Shoulda Gone To Law School [Close Calls]
Wednesday November 04th 2009, 10:50 am
Filed under: Uncategorized

Business meetings ought to be a bit more exciting.

Business meetings ought to be a bit more exciting.

Here’s the last of three tales from Greg Dobbs, an Emmy-winning producer and correspondent for 23 years with ABC, taken from his new book, Life in the Wrong Lane - Why Journalists Go In When Everyone Else Wants Out.


(On Dobbs’ meeting with an arms dealer in Beirut)

Just as quickly as my contact had appeared out of nowhere, two more guys did the same. But they didn’t sit down at the table. They towered over it.

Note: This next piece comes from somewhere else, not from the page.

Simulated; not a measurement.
{"formula": "Cu2CdSnSeS3", "space_group": "Cm", "property": "band gap", "method": {"name": "HSE06, without phonons or spin–orbit coupling, but for the values that name the coupling", "program": "dft", "known_error": "In our tests on 80 compounds of Cu or Ag, HSE06 missed the measured gap by 0.35 eV on average, and was usually too narrow."}, "notes": ["The change that spin–orbit coupling makes to the gap is from HSE06 made self-consistent with it.", "The remaining notes are on the crystal's structure and ground state.", "The ground state's two gaps alone don't show whether spin–orbit coupling has inverted the bands."], "values": {"band_gap_eV": 0.98, "gap_type": "direct", "valence_top_at": "Γ", "conduction_bottom_at": "Γ", "least_direct_gap_eV": 0.98, "band_gap_with_spin_orbit_eV": 0.96, "least_direct_gap_with_spin_orbit_eV": 0.96}, "structure": {"cell": {"a": 7.982, "b": 7.986, "c": 6.79, "beta": 125.64}, "sites": [["Cu", "4b", 0, 0.2354, 0], ["Cd", "2a", 0.4932, 0, 0.4781], ["Sn", "2a", 0.9871, 0, 0.4844], ["Se", "2a", 0.3793, 0, 0.773], ["S", "2a", 0.886, 0, 0.7622], ["S", "4b", 0.3524, 0.2596, 0.208]], "relaxed_in": "r²SCAN", "starting_structure": "a calculated one from the Open Quantum Materials Database"}, "ground_state": {"method": "r²SCAN", "program": "dft", "energy_above_hull_meV_per_atom": 17, "band_gap_eV": 0.23, "band_gap_with_spin_orbit_eV": 0.22, "magnetic_order": "none"}, "run_times": {"this_property": ["HSE06 single point with band energies, 4 runs (8 atoms): from 49 s (75 k-points, bands at 2 k-points) to 69 s (75 k-points, bands at 5 k-points) on 16 vCPUs (AMD EPYC), summing to 3.9 min.", "HSE06 single point, 2 runs (8 atoms): 32 s (75 k-points) and 45 s (80 k-points) on 16 vCPUs (AMD EPYC).", "HSE06+SOC single point with band energies, 2 runs (8 atoms, 75 k-points): 6.7 min (bands at 5 k-points) and 12 min (bands at 1 k-point) on 16 vCPUs (AMD EPYC).", "Together these used 6.4 vCPU-hours."]}}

My tablemate started shaking. Not a single word from our visitors, but he seemed to know who they were and why they were there, and he was shaking, and starting to mutter, and then squeal, “No, not me, no, not me, nooo  …”

It didn’t really seem like a party where I wanted to stay. But it didn’t seem like I could just get up and leave, either.

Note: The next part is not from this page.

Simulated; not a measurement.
{"formula": "NdTe2Se", "space_group": "Cmcm", "property": "plasma frequency and Fermi velocity", "method": {"name": "r²SCAN+rVV10", "program": "Our DFT code and BoltzTraP2 26.3.1", "known_error": "In our tests on 28 metals, its plasma frequencies missed the measured ones by 13% in the median and were mostly too high, most of all in the magnets Fe and FeSn, at 1.7 and 2.6 times the measured."}, "notes": ["BoltzTraP2 interpolated the bands from 2875 irreducible k-points. The sums over the Fermi surface are at 300 K, without spin–orbit coupling. The plasma frequency is Drude's, unscreened. All electrons are taken to have one mean free path λ, which isn't calculated. Correlations that make electrons heavier are left out.", "The remaining notes are on the crystal's structure and ground state.", "Nd is calculated as trivalent, with its 4f electrons held in the core, so their moment and levels are left out. Its PAW file is pslibrary's, regenerated with an added f projector that was set by agreement with VASP.", "The ground state's values with spin–orbit coupling are our DFT code's without it, plus the changes that VASP finds in r²SCAN, since our DFT code can't add it with our PAW files that hold 4f electrons in the core."], "caution": "The crystal's structure or ground state is in some doubt; see the notes after the results.", "values": {"plasma_frequency_eV": 6.46, "rms_fermi_velocity_1e5_m_per_s": 16.9, "resistivity_times_mean_free_path_1e-16_ohm_m2": 20.0, "lowest_plasma_frequency_eV": 0.37, "highest_plasma_frequency_eV": 8.04, "resistivity_times_mean_free_path_along_best_axis_1e-16_ohm_m2": 12.9, "resistivity_times_mean_free_path_along_worst_axis_1e-16_ohm_m2": null}, "structure": {"cell": {"a": 4.235, "b": 25.397, "c": 4.321}, "sites": [["Nd", "4c", 0, 0.1777, 0.25], ["Te", "4c", 0, 0.5738, 0.25], ["Te", "4c", 0, 0.9261, 0.25], ["Se", "4c", 0, 0.2953, 0.25]], "relaxed_in": "r²SCAN+rVV10", "starting_structure": "a calculated one from the Materials Project"}, "ground_state": {"method": "r²SCAN+rVV10", "program": "our DFT code", "energy_above_hull_meV_per_atom": 5, "magnetic_order_without_4f_moments": "none"}, "notes_on_the_results": {"notes": ["The plasma frequency is 8.04 eV along c, 7.76 along a and 0.37 along b, with a root mean square of 6.46. On their own k-mesh, these sums have 0.16 states per eV and atom at the Fermi level.", "The resistivity times λ is 12.9 × 10⁻¹⁶ Ω m² along c, 13.8 along a and 5300 along b, with a harmonic mean of 20.0. A product of over 999 isn't given as a value, since it is only rough, and the k-mesh's noise can make it far too low.", "The remaining notes are on the crystal's structure and ground state.", "The crystal lies 5 meV per atom above another structure of this formula, one from the Materials Project in space group Cmcm too, with much the same sites.", "The lower structure of this formula is probably the crystal itself, calculated on other k-points, so the energy above the hull may be only their error."]}, "run_times": {"this_property": ["Our DFT code, r²SCAN+rVV10 single point with band energies, 10 runs (8 atoms, 243 k-points): from 10 s (bands at 85 k-points) to 39 s (bands at 1,437 k-points) on 16 vCPUs (AMD EPYC), summing to 3.6 min.", "BoltzTraP2, band interpolation and Boltzmann transport, 5 runs (8 atoms, 4 bands): from 8 s (85 irreducible k-points) to 47 s (2,875 irreducible k-points) on 4 vCPUs (AMD EPYC), summing to 84 s.", "Together these used 63 vCPU-minutes."]}}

It felt like they stood there for a minute or so, just staring down at this guy next to me. But there was a message in their eyes: “Come peacefully, or not. Up to you.”


I don’t think the shaking man at my side actually made some kind of conscious decision to hold his ground. I think he was just too scared to move. So they moved first. These two thugs reached over the table, each grabbing this guy under one arm, and pulled him across. Coffee cups and cream and sugar bowls went flying, but hey, the owner can always buy more.

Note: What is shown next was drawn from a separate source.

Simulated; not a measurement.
{"formula": "Te6O11Cl2", "space_group": "Cmcm", "property": "effective masses", "method": {"name": "r²SCAN+rVV10 without spin–orbit coupling or phonons, as the bare bands' conductivity masses, averaged over each edge's carriers at 300 K", "program": "The DFT code and BoltzTraP2 26.3.1", "known_error": "In our tests against HSE06 with spin–orbit coupling, r²SCAN's mean masses were 8% off for the electrons of 12 semiconductors and 13% off for the holes of nine, which were mostly too light."}, "notes": ["A carrier's mass is the harmonic mean over directions.", "The distance to the next band is the least at one k-point, among the states within 0.1 eV of the edge.", "Spin–orbit coupling on its heavy atoms can change the masses markedly.", "Coordinates of k are in the reciprocal axes of the conventional cell.", "The remaining notes are on the crystal's structure and ground state.", "The gap in r²SCAN+rVV10 is typically 20 to 30% too narrow, by our tests.", "With spin–orbit coupling a gap in r²SCAN+rVV10 is usually too narrow, so it needn't be nearer the real one than the gap without."], "caution": "The crystal's structure or ground state is in some doubt; see the notes after the results.", "structure": {"cell": {"a": 11.728, "b": 6.833, "c": 15.199}, "sites": [["Te", "8f", 0, 0.0804, 0.139], ["Te", "16h", 0.1573, 0.3679, 0.5882], ["Cl", "8g", 0.1649, 0.3038, 0.25], ["O", "4c", 0, 0.9371, 0.25], ["O", "8f", 0, 0.4214, 0.6152], ["O", "16h", 0.1203, 0.0765, 0.5936], ["O", "16h", 0.1517, 0.3351, 0.0366]], "relaxed_in": "r²SCAN+rVV10", "starting_structure": "a measured one from the Crystallography Open Database"}, "values": {"electron_mass_mₑ": 1.6, "electron_masses_by_direction_mₑ": {"along b": 1.1, "along c": 1.8, "along a": 2.6}, "electron_density_of_states_mass_mₑ": 3.2, "effective_density_of_conduction_states_at_300_K_per_cm3": 1.4e+20, "conduction_bottom_at": "zone-boundary point k = (0.5, 0.5, 0)", "distance_to_the_next_conduction_band_eV": 0.0, "hole_mass_mₑ": 3.0, "hole_masses_by_direction_mₑ": {"along b": 1.8, "along c": 2.6, "along a": 17}, "hole_density_of_states_mass_mₑ": 4.8, "effective_density_of_valence_states_at_300_K_per_cm3": 2.6e+20, "valence_top_at": "near k = (0.33, 0, 0)", "distance_to_the_next_valence_band_eV": 0.0}, "ground_state": {"method": "r²SCAN+rVV10", "program": "dft", "energy_above_hull_meV_per_atom": 0, "magnetic_order": "none"}, "notes_on_the_results": {"notes": ["The remaining notes are on the crystal's structure and ground state.", "The crystal's relaxation began in space group P2_1/m with 38 atoms in the primitive cell, and ended within 0.03 Å of the higher symmetry of space group Cmcm.", "The ground state's band edges weren't searched for again with spin–orbit coupling, so its gap with that may be too wide."]}, "run_times": {"this_property": ["r²SCAN+rVV10 single point with band energies, 7 runs (38 atoms, 16 k-points): from 8 s (bands at 1 k-point) to 2.1 min (bands at 320 k-points) on 16 vCPUs, summing to 7.8 min.", "BoltzTraP2, band interpolation and Boltzmann transport (38 atoms, 11 bands, 726 irreducible k-points): 31 s on 4 vCPUs (Intel Xeon).", "Together these used 2.1 vCPU-hours."]}}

My contact wasn’t just squealing anymore, he was screaming. “Noo, nooo, pleeeese, noooo, nooooo, noooooo!”

Three things flew through my mind: 1) Live by the sword, die by the sword; 2) Maybe instead of journalism school, I should have gone to law school; 3) I was really glad I never learned the guy’s name.

Now let me tell you what happened with our eyes: mine never met his. The abductors were bad guys, but he was too, and I didn’t want any part of his problem.

And their eyes never met mine. They were about as interested in me as they were in the porcelain now shattered on the floor. Thank goodness!

The other customers, veterans of life in Beirut, never looked up. Well, maybe once, but then they quickly resumed the appearance of non-involvement that had kept them alive so far through all the years of Lebanon’s civil war.

That was the last time I saw the guy who sent me a message to meet him at the Alexander. The last time I even heard about him. His abductors had to drag him, kicking uselessly, all the way to a car. My hearing’s not so hot, but I could hear him screaming ’til they slammed the door on their way out. I don’t suppose he screamed much longer.

That might have been the end of it. But I couldn’t be sure. Some mysterious American arms dealer had just been dragged kicking and screaming from a hotel coffee shop by a couple of mysterious Arab thugs, and I was the other guy at the table. Worse still, he had left the briefcase.